Preferably the SAGDOX process is started by circulating steam in all wells until all the wells are communicating, prior to starting oxygen injection and vent gas removal.

In another embodiment a SAGDOX process is controlled and operated by steps selected from:
i. Adjusting steam and oxygen flows to attain a predetermined; oxygen/steam ratio and energy injection rate targets, ii. Adjusting vent gas removal rates to control process pressures and to improve/control conformance, iii. Controlling bitumen and water production rates to attain sub-cool targets, assuming fluids close to the production well are steam-saturated (steam trap control).

Steam trap control (also called sub cool control) for steam EOR or SAGDOX is used to control the production well rate so that only liquids (bitumen and water) are produced , not steam or other gases. The way this is done is as follows:

(1) it is assumed that the region around the well is predominantly saturated steam. For SAGD
this is easy since steam is the only injectant. For SAGDOX this means that noncondesable gases produced from combustion are near the top of the reservoir away from the production well. This has been confirmed by several lab tests and some field tests.

(2) pressure is measured either at the steam injection well or at the production well. Saturated steam T is calculated using the measured pressure.
(3) the production well fluid production rate is controlled (pump or gas lift rates) so that the average T (or heel T) is less than the saturated steam T calculated, usually by 10 to 20 C of sub cool.

Preferably oxygen/steam ratios start at about 0.05 (v/v) and ramp up to about 1.00 (v/v) as the process matures.

In a preferred embodiment the oxygen/steam ratio is between 0.4 and 0.7 (v/v).

Preferably when SAGDOX is implemented the horizontal well length of the pattern is extended when compared to an original SAGD design.

In one example the horizontal well length extends beyond 1000 m.

In one embodiment the process further comprises conversion of a mature SAGD
project whereat adjacent patterns are in communication, to a SAGDOX project using 3 adjacent patterns where the steam injector of the central pattern is converted to an oxygen injector and the injector wells of the peripheral patterns arc continued to be used as steam injectors.

Preferably the oxygen/steam ratio is between 0.05 and 1.00 (v/v).
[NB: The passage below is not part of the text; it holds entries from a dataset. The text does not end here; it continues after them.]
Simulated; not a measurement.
{"formula": "Ca2NiWO6", "space_group": "P2_1/c", "property": "surface energy and band edges", "of": {"face": "(1 0 -1)", "termination": "O, with O at 0.52 Å beneath it as cut"}, "method": {"name": "r²SCAN+U (U = 2.4 eV on Ni and 3 eV on W) on a slab, with HSE06 for the band edges that are marked so", "program": "dft", "known_error": "Magnets with a gap are untested, and on ten faces of other crystals ionisation energies were on average 0.8 eV too low in r²SCAN and 0.4 eV off in HSE06, and up to 1.7 and 1.1 too low. No slab in those tests had a U."}, "notes": ["The slab was started in the crystal's magnetic order, and no other was tried at the face.", "The band edges are the crystal's own, and leave out the face's states in the gap.", "The moments are sizes, for each element's outermost atoms, however deep those lie. Each is within a sphere whose radius is about 0.4 of its atom's shortest bond, so a change in that bond at the face changes the value by that alone.", "The cut isn't flat, but goes round some atoms.", "The cut breaks 18.8 Ca–O (2.32 to 2.66 Å) and 9.4 Ni–O (2.07 to 2.09 Å) bonds per nm², for the two new faces together.", "With a U, the d or f electrons at a face may have several states, and no other was sought.", "The slab is bare and stoichiometric. A learned potential (PET-OMat) chose its cut and starting positions, from which r²SCAN+U relaxed it, with its middle held. A reconstruction may have been missed.", "The values leave out spin–orbit coupling.", "The remaining notes are on the crystal's structure and ground state.", "In our tests on oxides of divalent Mn or Ni, the gap in r²SCAN with a U was mostly too narrow, by up to 1.8 eV.", "r²SCAN+U can choose the wrong magnetic order, or give one to a crystal that really has none."], "caution": "Some of these results are doubtful; see the notes after them.", "values": {"surface_energy_J_per_m2": 1.27, "ionisation_energy_eV": 6.84, "electron_affinity_eV": 3.44, "ionisation_energy_hse06_eV": 7.5, "electron_affinity_hse06_eV": 3.22, "gap_at_face_eV": 2.54, "filled_surface_states_above_valence_top_eV": 0.38, "empty_surface_states_below_conduction_bottom_eV": 0.47, "tensile_surface_stress_averaged_over_directions_N_per_m": 0.1, "outer_atoms_move_out_from_slab_middle_A": {"O": -0.04}, "moment_within_spheres_of_topmost_atoms_μB": {"Ni": 1.61}, "their_moment_within_spheres_in_the_crystal_μB": {"Ni": 1.71}}, "structure": {"cell": {"a": 5.388, "b": 5.553, "c": 9.351, "beta": 124.8}, "sites": [["Ca", "4e", 0.2348, 0.0535, 0.7476], ["Ni", "2a", 0, 0, 0], ["W", "2d", 0.5, 0, 0.5], ["O", "4e", 0.1682, 0.1942, 0.4559], ["O", "4e", 0.2599, 0.7156, 0.4505], ["O", "4e", 0.3497, 0.0279, 0.2591]], "relaxed_in": "r²SCAN+U (U = 2.4 eV on Ni and 3 eV on W)", "starting_structure": "a measured one from the Crystallography Open Database", "slab": {"atoms": 120, "thickness_A": 16.2, "surface_cell": {"a": 5.55, "b": 15.36, "gamma": 90.0}}}, "ground_state": {"method": "r²SCAN+U", "program": "dft", "energy_above_hull_meV_per_atom": 0, "magnetic_order": "antiferromagnetic"}, "notes_on_the_results": {"notes": ["The surface stress isn't converged with thickness: a thinner slab gives -0.2 N/m."]}, "run_times": {"this_property": ["The learned potential PET-OMat, first guess at the structure, which DFT may not use (40 atoms): 10 s on 4 vCPUs (AMD EPYC).", "The learned potential PET-OMat, screening and relaxations of candidate slabs, 4 runs: from 2.1 min (at most 96 atoms, 1 face) to 9.5 min (at most 200 atoms, 9 faces) on 16 vCPUs (AMD EPYC), summing to 19 min.", "r²SCAN+U relaxation in a fixed cell, 8 runs (spin-polarised, cell with vacuum): from 2.1 min (80 atoms, 4 k-points, 9 steps) to 6.4 min (120 atoms, 6 k-points, 7 steps) on 16 vCPUs (AMD EPYC), summing to 29 min.", "r²SCAN+U single point, 16 runs (spin-polarised): from 28 s (40 atoms, 45 k-points) to 4.9 min (120 atoms, 9 k-points, cell with vacuum) on 16 vCPUs (AMD EPYC), summing to 37 min.", "r²SCAN+U single point with band energies, 6 runs (spin-polarised): from 14 s (40 atoms, 12 k-points, bands at 1 k-point) to 11 min (120 atoms, 8 k-points, bands at 18 k-points, cell with vacuum) on 16 vCPUs (AMD EPYC), summing to 41 min.", "HSE06 single point with band energies (40 atoms, 12 k-points, bands at 1 k-point, spin-polarised): 1.9 min on 16 vCPUs (AMD EPYC).", "HSE06 single point, 4 runs (80 atoms, spin-polarised, cell with vacuum): from 48 min (3 k-points) to 1.8 h (4 k-points) on 32 vCPUs (AMD EPYC), summing to 5.5 h.", "Together these used 211 vCPU-hours.", "These runs were for 4 cuts of its faces together."]}}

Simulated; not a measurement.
{"formula": "Ce(AsO4)Br", "space_group": "C2/m", "property": "effective masses", "method": {"name": "r²SCAN without spin–orbit coupling or phonons, as the bare bands' conductivity masses, averaged over each edge's carriers at 300 K", "program": "The DFT code and BoltzTraP2 26.3.1"}, "notes": ["A carrier's mass is the harmonic mean over directions.", "The distance to the next band is the least at one k-point, among the states within 0.1 eV of the edge.", "A density-of-states mass gives the effective density of states at 300 K, and can lie under the conductivity mass where a band isn't parabolic.", "Values are capped at 50 mₑ. A heavier mass is only rough, and the interpolation's noise can make it far too light.", "Coordinates of k are in the reciprocal axes of the conventional cell."], "caution": "Some of these results are doubtful; see the notes after them.", "values": {"electron_mass_mₑ": "over 50", "electron_masses_by_direction_mₑ": {"at 4° from c": 43, "along b": "over 50", "at 4° from the normal to the bc plane": "over 50"}, "electron_density_of_states_mass_mₑ": 32, "effective_density_of_conduction_states_at_300_K_per_cm3": 4.6e+21, "conduction_bottom_at": "Γ", "distance_to_the_next_conduction_band_eV": 0.0, "hole_mass_mₑ": 1.3, "hole_masses_by_direction_mₑ": {"along c": 0.44, "normal to the bc plane": "over 50", "along b": "over 50"}, "hole_density_of_states_mass_mₑ": 9.0, "effective_density_of_valence_states_at_300_K_per_cm3": 6.8e+20, "valence_top_at": "zone-boundary point k = (1, 0, 0)", "distance_to_the_next_valence_band_eV": 0.4}, "structure": {"cell": {"a": 10.323, "b": 7.041, "c": 6.756, "beta": 105.21}, "sites": [["Ce", "4i", 0.2443, 0, 0.1459], ["As", "4i", 0.3654, 0, 0.7342], ["O", "4i", 0.2901, 0, 0.4833], ["O", "4i", 0.4681, 0, 0.2217], ["O", "8j", 0.1908, 0.3169, 0.1447], ["Br", "4i", 0.0183, 0, 0.7585]], "relaxed_in": "r²SCAN", "starting_structure": "a calculated one from the Alexandria database"}, "ground_state": {"method": "r²SCAN", "program": "dft", "energy_above_hull_meV_per_atom": 0, "magnetic_order": "none"}, "notes_on_the_results": {"notes": ["Electrons, whose edge lies at Γ: 42.6 mₑ at 4° from c, 110 along b and 150 at 4° from the normal to the bc plane, with a harmonic mean of 76. Their density-of-states mass, with all bands and valleys, is 32.4 mₑ. At the edge's own wavevector, the next band lies 0.10 eV higher. Among the states within 0.1 eV of the edge, that vertical distance falls to zero.", "The valence band comes within 0.02 eV of its top at Γ too.", "Holes, whose edge lies at the zone-boundary point k = (1, 0, 0): 0.44 mₑ along c, 110 normal to the bc plane and 4400 along b, with a harmonic mean of 1.31. Their band comes within 0.02 eV of that edge at Γ, where the gap counts as direct. Their density-of-states mass, with all bands and valleys, is 8.98 mₑ. At the edge's own wavevector, the next band lies 0.53 eV lower. Among the states within 0.1 eV of the edge, that vertical distance falls to about 0.40 eV.", "HSE06 puts the conduction bottom at zone-boundary point k = (1, 0, 0), so the electrons' masses may differ from these.", "With spin–orbit coupling the conduction bottom is at the zone-boundary point k = (1, 0, 0), so the electrons' masses may differ from these.", "The gap of these bands, 0.63 eV, is well under HSE06's with spin–orbit coupling, 1.38, so their edges may be other states than the real ones, or have other shapes.", "The conduction band may be cerium's 4f, which r²SCAN misplaces.", "The remaining notes are on the crystal's structure and ground state.", "At its size, the gap in r²SCAN is typically 20 to 40% too narrow, by our tests, and can be under half the real one."], "on_the_method": {"known_error": "We have no test on bands as narrow as its electrons', whose masses depend strongly on the functional, and whose real carriers often hop as small polarons."}}, "run_times": {"this_property": ["r²SCAN single point with band energies, 5 runs (14 atoms, 100 k-points): from 6 s (bands at 72 k-points) to 31 s (bands at 320 k-points) on 16 vCPUs, summing to 93 s.", "r²SCAN single point with band energies (14 atoms, 100 k-points, bands at 2 k-points): 25 s on 4 vCPUs (Intel Xeon).", "BoltzTraP2, band interpolation and Boltzmann transport (14 atoms, 16 bands, 588 irreducible k-points): 20 s on 4 vCPUs (AMD EPYC).", "Together these used 28 vCPU-minutes."]}}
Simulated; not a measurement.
{"formula": "CaMn(CO3)2", "space_group": "R-3", "property": "orbital make-up of the electronic states", "method": {"name": "r²SCAN+U (U = 1.7 eV on Mn), with Löwdin's projections of the states", "program": "our DFT code", "known_error": "In our tests on eleven compounds of Cr to Ni, VASP's U, which acts on other orbitals than our DFT code's, gave the d states 1 to 9 points more of the valence edge, in one made the lowest empty state another band's, and moved the d states' centre up by up to 0.4 eV and the anion's p down by up to 0.6 in the five where those were compared, while another choice of orbitals often changes a share by 10 to 60% of itself."}, "notes": ["Our DFT code projects the states on free atoms' orbitals, made orthogonal by Löwdin's method, and our own script averages over energy, so counts and shares are approximate.", "A shell's centre is the mean energy of the middle 80% of its filled states, over all its element's atoms, and its marks are the means around their 10% and 90% points. Its count includes its share of the bonds, so a formally empty shell has one too.", "What a shell has below the lowest energy that is counted, as in the 2s bands of N, O and F, is left out, so its count can be short.", "Energies are from the valence-band top, and states are counted down to −12 eV. A shell may have gaps between its marks, so its centre is a mean and needn't be a level. Weight in a distant band can pull a mark far out, and the centre too.", "The U lowers the filled states of the shell that it acts on and raises the empty ones, so these figures depend on its size.", "The shares of the highest filled and the lowest empty state are means over any states that are degenerate with them. Those within 0.3 eV can differ, since a flatter band nearby can outweigh that state.", "The rest of the states lies in shells that aren't named, such as most elements' outer s, or in no orbital, as between the atoms. Most metals' empty p shells aren't projected on, so their neighbours' counts and shares take in part of that weight.", "The empty d shell of Ca is projected on for the shares, and not for the counts.", "The d shell of Ca is wide enough to take in part of the neighbours' states, so its weight in the filled states can be too high.", "The remaining notes are on the crystal's structure and ground state.", "In our tests on oxides of divalent Mn or Ni, the gap in r²SCAN with a U was mostly too narrow, by up to 1.8 eV.", "r²SCAN+U can choose the wrong magnetic order, or give one to a crystal that really has none."], "values": {"filled_shells": {"Mn 3d": {"electrons_per_atom": 5.2, "centre_eV": -2.0, "lower_mark_eV": -4.6, "upper_mark_eV": -0.1}, "C 2p": {"electrons_per_atom": 1.4, "centre_eV": -6.96, "lower_mark_eV": -7.5, "upper_mark_eV": -5.9}, "O 2p": {"electrons_per_atom": 4.9, "centre_eV": -4.13, "lower_mark_eV": -8.0, "upper_mark_eV": -1.4}}, "shares_within_0.3_eV_of_the_valence_band_top_percent": {"Mn 3d": 50, "O 2p": 44, "C 2p": 1, "Ca 3d": 1, "the rest": 4}, "shares_within_0.3_eV_of_the_conduction_band_bottom_percent": {"C 2p": 35, "Mn 3d": 26, "O 2p": 18, "Ca 3d": 2, "the rest": 19}, "shares_of_the_highest_filled_state_percent": {"O 2p": 52, "Mn 3d": 43, "C 2p": 1, "the rest": 3}, "shares_of_the_lowest_empty_state_percent": {"C 2p": 36, "Mn 3d": 25, "O 2p": 15, "the rest": 24}}, "structure": {"cell": {"a": 4.89, "c": 16.292}, "sites": [["Ca", "3a", 0, 0, 0], ["Mn", "3b", 0, 0, 0.5], ["C", "6c", 0, 0, 0.2454], ["O", "18f", 0.0194, 0.2722, 0.2462]], "relaxed_in": "r²SCAN+U (U = 1.7 eV on Mn)", "starting_structure": "a calculated one from the Open Quantum Materials Database"}, "ground_state": {"method": "r²SCAN+U", "program": "our DFT code", "energy_above_hull_meV_per_atom": 0, "magnetic_order": "antiferromagnetic"}, "run_times": {"this_property": ["Our DFT code, r²SCAN+U single point with density of states, 2 runs (20 atoms, 90 k-points, 910-point k-mesh for the density of states, spin-polarised): 57 to 96 s each on 16 vCPUs (AMD EPYC).", "Of these, the runs added for the analysis of the shells used 15 vCPU-minutes.", "Of these, the runs added for the analysis of the band edges used 26 vCPU-minutes."]}}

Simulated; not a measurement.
{"formula": "CaPtO3", "space_group": "Cmcm", "property": "Seebeck coefficient against doping and temperature", "of": {"carriers": "holes"}, "method": {"name": "Boltzmann equation at a constant relaxation time, on HSE06's bands with spin–orbit coupling, as our own script fitted them to its levels and r²SCAN's", "program": "The DFT code and BoltzTraP2 26.3.1"}, "notes": ["BoltzTraP2 interpolated the bands from 325 k-points that symmetry leaves distinct, and misses further points near the edges by about 1 meV.", "Each mass is that of one parabolic band with as many holes and the same conductivity or Seebeck coefficient.", "While one sign of carrier conducts, the coefficient depends on how the relaxation time changes with energy, and not on its length. The second set of values has scattering in proportion to the density of states, which in doped crystals missed measurements by more, nearly always falling short, and sometimes had the wrong sign.", "Doping only moves the Fermi level in the static crystal's bands, which is crude at 10²¹ per cm³. Phonon drag and polarons are left out, and whether the crystal can be so doped or so heated isn't calculated.", "The remaining notes are on the crystal's structure and ground state.", "The measured crystal that matches it was made under high pressure, and may be only metastable at normal pressure.", "In our tests on compounds of Rh, Ir, Pd, Pt or Au with oxygen or a halogen, the gap in r²SCAN was typically 30 to 50% narrower than HSE06's, which may itself be too wide."], "caution": "Some of these results are doubtful; see the notes after them.", "values": {"net_doping_per_cm3": [1e+18, 1e+19, 1e+20, 1e+21], "seebeck_coefficient_microvolt_per_K": {"300 K": [752, 554, 358, 173], "600 K": [819, 621, 422, 225], "900 K": [845, 647, 448, 249]}, "seebeck_coefficient_with_scattering_by_density_of_states_microvolt_per_K": {"300 K": [689, 492, 298, 136], "600 K": [793, 595, 397, 208], "900 K": [830, 632, 433, 236]}, "seebeck_coefficient_by_axis_microvolt_per_K": {"a": {"300 K": [720, 522, 325, 136], "600 K": [795, 597, 399, 206], "900 K": [871, 673, 475, 285]}, "b": {"300 K": [776, 578, 383, 195], "600 K": [828, 630, 432, 231], "900 K": [854, 655, 457, 257]}, "c": {"300 K": [758, 560, 363, 179], "600 K": [822, 624, 425, 227], "900 K": [842, 643, 445, 244]}}, "conductivity_over_relaxation_time_1e18_per_ohm_m_s": {"300 K": [0.0093, 0.093, 0.93, 8.8], "600 K": [0.008, 0.08, 0.8, 7.7], "900 K": [0.0068, 0.068, 0.68, 6.6]}, "conductivity_over_relaxation_time_by_axis_1e18_per_ohm_m_s": {"a": {"300 K": [0.0043, 0.043, 0.42, 3.5], "600 K": [0.0028, 0.028, 0.28, 2.5], "900 K": [0.0024, 0.024, 0.24, 2.3]}, "b": {"300 K": [0.00065, 0.0065, 0.065, 0.69], "600 K": [0.00064, 0.0064, 0.064, 0.63], "900 K": [0.00057, 0.0057, 0.057, 0.55]}, "c": {"300 K": [0.023, 0.23, 2.3, 22], "600 K": [0.021, 0.21, 2.1, 20], "900 K": [0.018, 0.18, 1.8, 17]}}, "fermi_level_below_the_valence_band_top_eV": {"300 K": [-0.16, -0.1, -0.04, 0.03], "600 K": [-0.38, -0.26, -0.14, -0.01], "900 K": [-0.61, -0.43, -0.25, -0.07]}, "conductivity_mass_in_electron_masses": {"300 K": [3.0, 3.0, 3.0, 3.2], "600 K": [3.5, 3.5, 3.5, 3.6], "900 K": [4.1, 4.1, 4.1, 4.3]}, "seebeck_mass_in_electron_masses": {"300 K": [7.4, 7.4, 7.5, 7.6], "600 K": [6.2, 6.2, 6.2, 5.9], "900 K": [5.1, 5.1, 5.1, 4.8]}, "highest_power_factor_over_relaxation_time_1e10_W_per_m_K2_s": {"300 K": 26, "600 K": 39, "900 K": 41}, "doping_at_that_power_factor_per_cm3": {"300 K": 1e+21, "600 K": 1e+21, "900 K": 1e+21}, "seebeck_coefficient_at_that_power_factor_microvolt_per_K": {"300 K": 173, "600 K": 225, "900 K": 249}, "gap_of_these_bands_eV": 3.14}, "structure": {"cell": {"a": 3.142, "b": 9.892, "c": 7.35}, "sites": [["Ca", "4c", 0, 0.2496, 0.25], ["Pt", "4a", 0, 0, 0], ["O", "4c", 0, 0.9168, 0.25], ["O", "8f", 0, 0.372, 0.5473]], "relaxed_in": "r²SCAN", "starting_structure": "a measured one from the Crystallography Open Database"}, "ground_state": {"method": "r²SCAN", "program": "dft", "energy_above_hull_meV_per_atom": 0, "magnetic_order": "none"}, "notes_on_the_results": {"notes": ["The bands are r²SCAN's, corrected by a fit to HSE06's own levels at 61 k-points. Near the edges the fit misses a point that is left out of it by about 7 meV, on average.", "The bands have a gap of 3.14 eV, against a gap of 1.71 eV in r²SCAN with spin–orbit coupling.", "Within 0.3 eV of their top, the valence bands have maxima at a point near k = (0, 0.45, 0) (2 valleys), at a point near k = (0.43, 1, 0) (2 valleys, 0.04 eV lower) and at a point near k = (0.45, 0, 0) (2 valleys, 0.25 eV lower). Here k is in the reciprocal axes of the conventional cell. Near the conduction band's bottom the fit misses one of HSE06's own levels by 29 meV. Valleys with a barrier of under 15 meV between them count as one.", "The values without an axis are for grains of all orientations side by side. It can conduct under 5% as well along b as it does at best, so the coefficient there is of little use.", "The highest power factor is sought among the dopings of 10¹⁷ to 10²¹ per cm³ that give the coefficient the carriers' own sign, and leave the Fermi level within 0.5 eV of the gap. At 300, 600 and 900 K it is still rising at one of those limits."], "on_the_method": {"known_error": "In our only tests with gaps over 1 eV in r²SCAN, on three oxides and TiCoSb, whose gaps reach 2.2 eV, it fell short of all 14 measured coefficients, typically by a third."}}, "run_times": {"this_property": ["r²SCAN+SOC single point with band energies, 5 runs (10 atoms, 96 k-points): from 10 s (bands at 17 k-points) to 20 s (bands at 134 k-points) on 16 vCPUs (AMD EPYC), summing to 74 s.", "Gaussian-process model of a hybrid's correction to the bands, 4 runs: 1 to 2 s each on 4 vCPUs (Intel Xeon), summing to 5 s.", "HSE06+SOC single point with band energies, 3 runs (10 atoms, 48 k-points, light settings): from 59 s (bands at 13 k-points) to 72 s (bands at 18 k-points) on 16 vCPUs (AMD EPYC), summing to 3.3 min.", "BoltzTraP2, band interpolation and Boltzmann transport (10 atoms, 8 bands, 325 irreducible k-points): 5 s on 4 vCPUs (Intel Xeon).", "BoltzTraP2, band interpolation and search for valleys (10 atoms, 8 bands, 325 irreducible k-points): 2 s on 4 vCPUs (Intel Xeon).", "Together these used 73 vCPU-minutes."]}}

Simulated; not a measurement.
{"formula": "Cs2UCl7", "space_group": "C2/c", "property": "electric field gradients and quadrupole couplings", "method": {"name": "r²SCAN+U (U = 1 eV on uranium)", "program": "dft", "known_error": "In our tests on 74 crystals, none a known magnet or with a U, 83 quadrupole couplings lay typically 10% from the measured ones, but small ones can be far off, and in four salts with nearly degenerate d orbitals Fe's Mössbauer splittings were mostly 1.6 to 3 times too large."}, "notes": ["The gradients are for atoms at rest. Vzz is the tensor's principal value of largest size. A coupling is the size of eQVzz/h, for the isotope's tabulated quadrupole moment Q (Stone, IAEA, INDC(NDS)-0833, 2021). A site's number counts its element's sites in the structure's order.", "Spin–orbit coupling is left out, which can move the gradients at and beside U. In our tests it moved some heavy elements' by next to nothing, and Bi's in Bi₂Se₃ by over half.", "The gradients are those of the magnetic state, whose order, uneven filling of the orbitals or slight distortion can give a site a gradient or an asymmetry that the structure's symmetry forbids. Where it makes a site's atoms differ, the largest is given. An NQR line leaves out the hyperfine field of that order, which would split it.", "The remaining notes are on the crystal's structure and ground state.", "The ground state's moments on uranium are the spins alone, without the orbital moments that spin–orbit coupling brings. The real moments on uranium, and their order, may be quite different, or they may vanish.", "In our tests on UO₂, CeO₂ and CeF₃, the gap in r²SCAN+U was about 1 to 3 eV too narrow (against the measured gaps in Chen and Kaltsoyannis, J. Phys. Chem. C 126, 11426, 2022; Lukens et al., Chemical Science, 2023; and Itoh et al., Journal of Luminescence, 2009).", "With spin–orbit coupling a gap in r²SCAN+U is usually too narrow, so it needn't be nearer the real one than the gap without.", "r²SCAN+U can choose the wrong magnetic order, or give one to a crystal that really has none."], "caution": "Some of these results are doubtful; see the notes after them.", "structure": {"cell": {"a": 18.038, "b": 8.317, "c": 12.442, "beta": 132.43}, "sites": [["Cs", "8f", 0.1502, 0.1653, 0.2335], ["U", "4e", 0, 0.7072, 0.25], ["Cl", "4e", 0, 0.3938, 0.25], ["Cl", "8f", 0.0839, 0.0223, 0.9196], ["Cl", "8f", 0.0925, 0.3001, 0.6616], ["Cl", "8f", 0.1686, 0.3774, 0.0064]], "relaxed_in": "r²SCAN+U (U = 1 eV on uranium)", "starting_structure": "a calculated one from the Alexandria database"}, "values": {"sites": {"Cs": {"Vzz_1e21_V_per_m2": -4.95, "asymmetry": 0.8, "isotope": "133Cs", "quadrupole_coupling_size_MHz": 0.411, "highest_NQR_line_MHz": 0.082}, "U": {"Vzz_1e21_V_per_m2": null}, "Cl1": {"Vzz_1e21_V_per_m2": 8.09, "asymmetry": 0.88, "Vzz_axis": "along b (towards a neighbouring U)", "isotope": "35Cl", "quadrupole_coupling_size_MHz": 16.0, "highest_NQR_line_MHz": 8.95}, "Cl2": {"Vzz_1e21_V_per_m2": 8.42, "asymmetry": 0.74, "Vzz_axis": "towards a neighbouring U", "isotope": "35Cl", "quadrupole_coupling_size_MHz": 16.6, "highest_NQR_line_MHz": 9.04}, "Cl3": {"Vzz_1e21_V_per_m2": 5.91, "asymmetry": 0.19, "Vzz_axis": "towards a neighbouring U", "isotope": "35Cl", "quadrupole_coupling_size_MHz": 11.7, "highest_NQR_line_MHz": 5.87}, "Cl4": {"Vzz_1e21_V_per_m2": 8.37, "asymmetry": 0.68, "Vzz_axis": "towards a neighbouring U", "isotope": "35Cl", "quadrupole_coupling_size_MHz": 16.5, "highest_NQR_line_MHz": 8.88}}}, "ground_state": {"method": "r²SCAN+U", "program": "dft", "energy_above_hull_meV_per_atom": 48, "magnetic_order": "ferromagnetic", "kind_of_order_is_decided_in_this_method": false}, "notes_on_the_results": {"notes": ["In 10²¹ V/m², Vzz comes out as −9.34 (asymmetry 0.33) at U. That isn't given as a value, since the f shell may be partly filled, and this calculation can't be relied on for which of its orbitals are filled.", "By Löwdin's projections, Cl1's p orbital along the axis of Vzz holds 1.66 electrons, and the two across it 1.82 each on average; Cl2's p orbital along the axis of Vzz holds 1.71 electrons, and the two across it 1.84 each on average; Cl4's p orbital along the axis of Vzz holds 1.67 electrons, and the two across it 1.82 each on average. These counts move charge from anions to cations, so they compare only between sites with like neighbours, and to about 0.03 electron. In our tests an imbalance of under 0.2 electron followed the gradient poorly.", "Where the asymmetry is near 1, Vzz's sign and axis say little.", "The remaining notes are on the crystal's structure and ground state.", "The magnetic order is undecided, since the lowest states are too close to rank with confidence.", "The electrons with a U may settle in several states, and this is the lowest that a search found in this cell."]}, "run_times": {"this_property": ["r²SCAN+U single point with electric field gradients (20 atoms, 60 k-points, spin-polarised): 59 s on 16 vCPUs (Intel Xeon).", "r²SCAN+U single point (20 atoms, 60 k-points, spin-polarised): 1.8 min on 16 vCPUs (Intel Xeon).", "Together these used 45 vCPU-minutes."]}}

Preferably the gases are produced, as separate streams, by an integrated ASU: Cogen Plant.

In another embodiment further process steps are selected from:
I. The ratio of oxygen/steam is between 0.4 and 0.7 (v/v), ii. The oxygen purity in the oxygen-containing gas is between 95 and 97%
(v/v), iii. Steam and oxygen are produced in an integrated ASU: Cogen plant, iv. The oxygen contact zone with the reservoir is less than 50 m.

In another preferred embodiment of the process the oxygen injection well is no more than 50 m.
of contact with the reservoir, to avoid oxygen flux rates dropping to less than that needed to start ignition or to sustain combustion.

In a further preferred embodiment of the process steam provides energy directly to the reservoir and oxygen provides energy by combusting residual bitumen (coke) in the steam chamber whereat the combustion zone is contained; residual bitumen being heated, fractionated and finally pyrolyzed by hot combustion gases, to make coke, the actual fuel for combustion.

Preferably the bitumen and water production well is controlled assuming saturated conditions using steam-trap control, without producing significant amounts of live steam, non-condensable combustion gases or unused oxygen.

In another embodiment the steam-swept zone of the steam chamber in a SAGDOX
process further comprises;
a combustion-swept zone with substantially zero residual bitumen and connate water, a combustion front, a bank of bitumen heated by combustion gases, a superheated steam zone, a saturated-steam zone, and a gas/steam bitumen interface or chamber wall where steam condenses and releases latent heat.

In one embodiment:
bitumen drains, by gravity, from a hot bitumen bank and from a bitumen interface, water drains, by gravity, from a saturated steam zone and from the bitumen interface, and energy (heat) in the hot bitumen and in the superheated-steam zone is partially used to reflux some steam. The fuel for combustion and the source of bitumen in the hot bitumen zone is residual bitumen in the steam-swept zone, combustion being contained inside of the steam chamber and preferably wherein hot combustion gases transfer heat to bitumen, in addition to steam mechanisms.

In another embodiment carbon dioxide, produced as a combustion product, can dissolve into bitumen and reduce viscosity.

In an alternative embodiment oxygen purity is reduced to substantially the 95-97% range whereat energy needed to produce oxygen from an ASU drops by about 25% and SAGDOX
efficiencies improve significantly.

In a preferred embodiment of the process the SAGDOX process uses water directly as steam is injected, but it also produces water directly from 2 sources, namely water produced as a combustion product and connate water vaporized in the combustion-swept zone.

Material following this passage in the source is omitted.